> _Required tasks_:
a: In the discussion of wind and solar deals, what does Mr. Brandt say the main drivers in both wind and solar revolve around?
b: Please list every calendar year mentioned in the discussion of wind and solar deals, giving each year once, from earliest to latest.

> _Passage shown_:
-- -- --
MR. BRANDT: I think it will be a good year. The main drivers in both wind and solar really revolve around capital costs. While it is difficult for renewable energy developers to persuade utilities to enter into new long-term power purchase agreements, there are a number of PPAs that were priced in late 2009 and early 2010. Capital costs have dropped dramatically since then. For example, in wind, a lot of projects were priced at $2.2 or $2.3 million an installed megawatt and they are being built at $1.8 million and $1.9 million. That obviously translates into lots of net present value. We are seeing developers of very late-stage contracted solar and wind projects who can make $400,000 a megawatt by selling, and they would just rather have the cash and then build more.

MR. MARTIN: Any other views on whether 2011 will be a good year for sales of projects or companies?

MR. EAST: In 2008 and 2009, M&A felt like an academic exercise. You had had a dramatic drop in demand for power, and the capital markets were essentially in distress if not closed. The market recovered in 2010 in terms of volume of transactions, and the trend has continued into early 2011.
-- -- --
> _Data section_:
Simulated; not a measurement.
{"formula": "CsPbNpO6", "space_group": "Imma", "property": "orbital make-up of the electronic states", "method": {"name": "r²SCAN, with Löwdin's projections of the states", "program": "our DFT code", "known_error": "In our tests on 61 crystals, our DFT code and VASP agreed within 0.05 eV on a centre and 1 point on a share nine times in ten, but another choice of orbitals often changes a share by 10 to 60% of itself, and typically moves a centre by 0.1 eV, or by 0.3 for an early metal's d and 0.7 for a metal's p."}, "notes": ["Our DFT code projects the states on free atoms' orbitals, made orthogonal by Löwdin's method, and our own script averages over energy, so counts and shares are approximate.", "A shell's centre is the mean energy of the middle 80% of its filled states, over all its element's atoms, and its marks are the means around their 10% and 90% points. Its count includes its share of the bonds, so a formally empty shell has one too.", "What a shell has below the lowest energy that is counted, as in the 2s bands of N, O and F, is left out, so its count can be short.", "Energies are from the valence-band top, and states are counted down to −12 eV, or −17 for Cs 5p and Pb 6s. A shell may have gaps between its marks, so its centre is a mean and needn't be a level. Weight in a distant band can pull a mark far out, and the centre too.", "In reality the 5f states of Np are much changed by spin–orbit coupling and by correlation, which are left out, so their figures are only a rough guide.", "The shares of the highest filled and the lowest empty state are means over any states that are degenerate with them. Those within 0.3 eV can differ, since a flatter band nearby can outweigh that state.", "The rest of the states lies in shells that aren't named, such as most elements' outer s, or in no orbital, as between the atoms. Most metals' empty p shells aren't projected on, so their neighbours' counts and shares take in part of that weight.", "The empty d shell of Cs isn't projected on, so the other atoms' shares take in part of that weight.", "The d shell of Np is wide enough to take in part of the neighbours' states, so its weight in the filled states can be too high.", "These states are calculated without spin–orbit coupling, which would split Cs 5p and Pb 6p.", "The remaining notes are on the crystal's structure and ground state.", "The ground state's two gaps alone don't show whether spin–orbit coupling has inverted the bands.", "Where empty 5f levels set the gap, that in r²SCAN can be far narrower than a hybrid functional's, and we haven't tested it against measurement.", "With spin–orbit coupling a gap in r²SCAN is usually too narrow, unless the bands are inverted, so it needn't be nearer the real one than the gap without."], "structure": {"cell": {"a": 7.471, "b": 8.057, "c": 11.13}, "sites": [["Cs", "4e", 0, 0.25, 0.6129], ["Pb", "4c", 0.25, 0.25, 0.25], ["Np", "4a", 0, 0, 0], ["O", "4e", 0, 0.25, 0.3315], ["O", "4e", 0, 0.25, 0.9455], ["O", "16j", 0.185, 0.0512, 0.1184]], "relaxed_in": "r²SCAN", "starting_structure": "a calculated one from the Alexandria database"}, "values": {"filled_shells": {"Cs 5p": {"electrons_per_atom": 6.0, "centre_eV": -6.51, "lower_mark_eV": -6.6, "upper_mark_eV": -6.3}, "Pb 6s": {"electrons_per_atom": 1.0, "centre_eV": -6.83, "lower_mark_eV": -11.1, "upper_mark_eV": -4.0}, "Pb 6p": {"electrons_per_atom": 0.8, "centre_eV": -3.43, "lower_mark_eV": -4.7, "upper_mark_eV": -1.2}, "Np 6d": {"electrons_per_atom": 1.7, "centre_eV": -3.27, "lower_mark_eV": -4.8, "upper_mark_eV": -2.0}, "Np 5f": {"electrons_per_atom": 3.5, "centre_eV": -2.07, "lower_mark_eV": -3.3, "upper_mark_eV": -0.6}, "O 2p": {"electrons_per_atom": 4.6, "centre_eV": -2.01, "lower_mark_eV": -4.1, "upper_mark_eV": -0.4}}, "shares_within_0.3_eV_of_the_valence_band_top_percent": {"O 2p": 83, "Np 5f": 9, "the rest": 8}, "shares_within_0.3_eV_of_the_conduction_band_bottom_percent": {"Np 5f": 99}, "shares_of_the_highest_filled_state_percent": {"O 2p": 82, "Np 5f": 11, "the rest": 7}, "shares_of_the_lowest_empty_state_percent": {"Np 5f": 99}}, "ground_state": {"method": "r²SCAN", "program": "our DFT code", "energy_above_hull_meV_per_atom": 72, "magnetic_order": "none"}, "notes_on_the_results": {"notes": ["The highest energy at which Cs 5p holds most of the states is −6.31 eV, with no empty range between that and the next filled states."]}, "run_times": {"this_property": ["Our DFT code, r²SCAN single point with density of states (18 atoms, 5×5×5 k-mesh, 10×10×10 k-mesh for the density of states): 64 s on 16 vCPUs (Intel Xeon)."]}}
-- -- --
> _Task-by-task results_:
a: Capital costs.

b: 2008, 2009, 2010, 2011